Three: Trumpeter F. Y. Garrard, 14th Hussars

Queen’s South Africa 1899-1902
, 4 clasps, Defence of Kimberley, Paardeberg, Driefontein, Transvaal (3609 Tptr., 14th Hussars); King’s South Africa 1901-02, 2 clasps, South Africa 1901, South Africa 1902 (3609 Tptr., 14th Hussars); Mayor of Kimberley’s Star 1899-1900, hallmark letter ‘d’, this last with replacement suspension, generally good very fine (3) £400-500

This lot was sold as part of a special collection, Medals to Trumpeters from the Collection of Roderick Cassidy.

View Medals to Trumpeters from the Collection of Roderick Cassidy

View
Collection

Frank Yule Garrard was born at Newington, Surrey and enlisted in the 14th Hussars in December 1896, aged 14 years. Appointed Bandsman in April 1898 and a Trumpeter in August 1899, he witnessed active service out in South Africa between 22 December of the latter year until the end of hostilities, the official medal roll confirming his entitlement to the above described Queen’s South Africe Medal with four clasps, but his service record noting his entitlement to a clasp for the Relief of Kimberley rather than one for the Defence. Garrard was discharged in September 1904, his character assessment including, unusually, the statement ‘an excellent soldier before the enemy’.

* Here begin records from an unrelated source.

{"formula": "Zn3In2F8", "sg": "No. 12", "case": "T/K = 300", "xc": "r²SCAN+rVV10", "frequency below which heat is carried in 100 nm grains (50%) [cm-1]": 32, "frequency below which heat is carried in 100 nm grains (90%) [cm-1]": 182}
{"formula": "barium manganate(V) (Ba3Mn2O8)", "sg": "No. 166", "case": "T/K = 300", "xc": "r²SCAN+U", "frequency below which heat is carried in 100 nm grains (50%) [cm-1]": 69, "frequency below which heat is carried in 100 nm grains (90%) [cm-1]": 340}
{"formula": "Sr3Ca3TiS8", "sg": "R-3m", "case": "at 600 K", "xc": "r²SCAN+rVV10", "frequency below which heat is carried in 100 nm grains (50%) [cm-1]": 58, "frequency below which heat is carried in 100 nm grains (90%) [cm-1]": 157}
{"formula": "olivine-type Mg2SiSe4", "case": "T/K = 600", "xc": "r²SCAN", "frequency below which heat is carried in 100 nm grains (50%) [cm-1]": 51, "frequency below which heat is carried in 100 nm grains (90%) [cm-1]": 122}
{"formula": "Sr2MnTiO6", "sg": "No. 225", "case": "T/K = 300", "xc": "r²SCAN+U", "frequency below which heat is carried in 100 nm grains (50%) [cm-1]": 179, "frequency below which heat is carried in 100 nm grains (90%) [cm-1]": 379}
{"formula": "K2Ge(IO3)6", "sg": "R-3", "case": "at 300 K", "xc": "r²SCAN", "frequency below which heat is carried in 100 nm grains (50%) [cm-1]": 44, "frequency below which heat is carried in 100 nm grains (90%) [cm-1]": 197}
{"formula": "K2PtS2", "sg": "No. 71", "case": "T/K = 600", "xc": "r²SCAN", "frequency below which heat is carried in 100 nm grains (50%) [cm-1]": 66, "frequency below which heat is carried in 100 nm grains (90%) [cm-1]": 136}
{"formula": "calcium indate (CaIn2O4)", "sg": "No. 63", "case": "T/K = 300", "xc": "r²SCAN", "frequency below which heat is carried in 100 nm grains (50%) [cm-1]": 101, "frequency below which heat is carried in 100 nm grains (90%) [cm-1]": 277}
{"formula": "defect chalcopyrite HgAl2Se4", "case": "T/K = 300", "xc": "r²SCAN", "frequency below which heat is carried in 100 nm grains (50%) [cm-1]": 35, "frequency below which heat is carried in 100 nm grains (90%) [cm-1]": 105}
{"formula": "Ba3Mn2ScO9", "sg": "No. 194", "case": "T/K = 300", "xc": "r²SCAN+U", "frequency below which heat is carried in 100 nm grains (50%) [cm-1]": 66, "frequency below which heat is carried in 100 nm grains (90%) [cm-1]": 232}
{"formula": "Mg3BeAl8O16", "sg": "P63mc", "case": "at 600 K", "xc": "r²SCAN", "frequency below which heat is carried in 100 nm grains (50%) [cm-1]": 143, "frequency below which heat is carried in 100 nm grains (90%) [cm-1]": 267}
{"formula": "Sr3YRhO6", "sg": "No. 167", "case": "T/K = 300", "xc": "r²SCAN", "frequency below which heat is carried in 100 nm grains (50%) [cm-1]": 89, "frequency below which heat is carried in 100 nm grains (90%) [cm-1]": 221}
{"formula": "Y3MnO6", "sg": "No. 36", "case": "T/K = 600", "xc": "r²SCAN+U", "frequency below which heat is carried in 100 nm grains (50%) [cm-1]": 68, "frequency below which heat is carried in 100 nm grains (90%) [cm-1]": 350}
{"formula": "gallium niobate (GaNbO4)", "sg": "No. 12", "case": "T/K = 300", "xc": "r²SCAN", "frequency below which heat is carried in 100 nm grains (50%) [cm-1]": 102, "frequency below which heat is carried in 100 nm grains (90%) [cm-1]": 336}
{"formula": "Ce3AgGeS7", "sg": "No. 173", "case": "T/K = 600", "xc": "r²SCAN", "frequency below which heat is carried in 100 nm grains (50%) [cm-1]": 43, "frequency below which heat is carried in 100 nm grains (90%) [cm-1]": 93}
{"formula": "MgFeV(P2O7)2", "sg": "No. 1", "case": "T/K = 300", "xc": "r²SCAN+U", "frequency below which heat is carried in 100 nm grains (50%) [cm-1]": 69, "frequency below which heat is carried in 100 nm grains (90%) [cm-1]": 206}
{"formula": "TiTaV2O6", "sg": "No. 1", "case": "T/K = 600", "xc": "r²SCAN+U", "frequency below which heat is carried in 100 nm grains (50%) [cm-1]": 82, "frequency below which heat is carried in 100 nm grains (90%) [cm-1]": 219}
{"formula": "MgZn2O3", "sg": "Imm2", "case": "at 300 K", "xc": "r²SCAN", "frequency below which heat is carried in 100 nm grains (50%) [cm-1]": 98, "frequency below which heat is carried in 100 nm grains (90%) [cm-1]": 224}
{"formula": "Lu2GeO5", "sg": "No. 15", "case": "T/K = 300", "xc": "r²SCAN", "frequency below which heat is carried in 100 nm grains (50%) [cm-1]": 54, "frequency below which heat is carried in 100 nm grains (90%) [cm-1]": 224}
{"formula": "AgCu2AsS4", "sg": "I-42m", "case": "at 300 K", "xc": "r²SCAN", "frequency below which heat is carried in 100 nm grains (50%) [cm-1]": 44, "frequency below which heat is carried in 100 nm grains (90%) [cm-1]": 107}
{"formula": "Ni2FeTaO6", "sg": "No. 146", "case": "T/K = 600", "xc": "r²SCAN+U", "frequency below which heat is carried in 100 nm grains (50%) [cm-1]": 78, "frequency below which heat is carried in 100 nm grains (90%) [cm-1]": 208}
{"formula": "ErAgW2O8", "sg": "No. 12", "case": "T/K = 600", "xc": "r²SCAN", "frequency below which heat is carried in 100 nm grains (50%) [cm-1]": 74, "frequency below which heat is carried in 100 nm grains (90%) [cm-1]": 690}
{"formula": "Mg2Al3CrS8", "sg": "No. 166", "case": "T/K = 300", "xc": "r²SCAN", "frequency below which heat is carried in 100 nm grains (50%) [cm-1]": 97, "frequency below which heat is carried in 100 nm grains (90%) [cm-1]": 260}
{"formula": "As2Te5", "sg": "No. 12", "case": "T/K = 600", "xc": "r²SCAN+rVV10", "frequency below which heat is carried in 100 nm grains (50%) [cm-1]": 39, "frequency below which heat is carried in 100 nm grains (90%) [cm-1]": 124}
{"formula": "La2B4O9", "sg": "No. 2", "case": "T/K = 600", "xc": "r²SCAN", "frequency below which heat is carried in 100 nm grains (50%) [cm-1]": 73, "frequency below which heat is carried in 100 nm grains (90%) [cm-1]": 351}
{"formula": "SrSnS2", "sg": "No. 14", "case": "T/K = 300", "xc": "r²SCAN+rVV10", "frequency below which heat is carried in 100 nm grains (50%) [cm-1]": 53, "frequency below which heat is carried in 100 nm grains (90%) [cm-1]": 137}
{"formula": "ZnInAlTe2Se2", "sg": "No. 1", "case": "T/K = 300", "xc": "r²SCAN+rVV10", "frequency below which heat is carried in 100 nm grains (50%) [cm-1]": 41, "frequency below which heat is carried in 100 nm grains (90%) [cm-1]": 77}
{"formula": "ordered Mg0.9375Zn0.0625O", "sg": "No. 123", "case": "T/K = 600", "xc": "r²SCAN", "frequency below which heat is carried in 100 nm grains (50%) [cm-1]": 218, "frequency below which heat is carried in 100 nm grains (90%) [cm-1]": 455}
{"formula": "MgCr5S8", "sg": "No. 119", "case": "T/K = 600", "xc": "r²SCAN", "frequency below which heat is carried in 100 nm grains (50%) [cm-1]": 72, "frequency below which heat is carried in 100 nm grains (90%) [cm-1]": 188}
{"formula": "Al2TeS4", "sg": "No. 87", "case": "T/K = 300", "xc": "r²SCAN", "frequency below which heat is carried in 100 nm grains (50%) [cm-1]": 70, "frequency below which heat is carried in 100 nm grains (90%) [cm-1]": 231}
{"formula": "MgZnSi2O6", "sg": "No. 15", "case": "T/K = 600", "xc": "r²SCAN", "frequency below which heat is carried in 100 nm grains (50%) [cm-1]": 97, "frequency below which heat is carried in 100 nm grains (90%) [cm-1]": 568}
{"formula": "FeScTeO6", "sg": "No. 102", "case": "T/K = 600", "xc": "r²SCAN+U", "frequency below which heat is carried in 100 nm grains (50%) [cm-1]": 104, "frequency below which heat is carried in 100 nm grains (90%) [cm-1]": 261}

N.B. Accompanying research observes, given his known date of arrival in South Africa as 22 December 1899, that the recipient must have joined the garrison at Kimberley while the siege was in progress, an unlikely undertaking for a lone Trumpeter of the 14th Hussars, so, if the official roll is right - and intriguingly Garrard’s name appears with a handful of others “out of place” at the end of the first section of the regimental roll - he was presumably attached, in one capacity or another, to a Colonial unit. Intriguingly, too, the combination of a “Defence of Kimberley” clasp with those for “Paardeberg” and “Driefontein” matches perfectly those awarded to the 36 men recruited by Rimington’s Guides on 16-17 February 1900, immediately after the siege. A seemingly quite unique award to the 14th Hussars and well worthy of further research.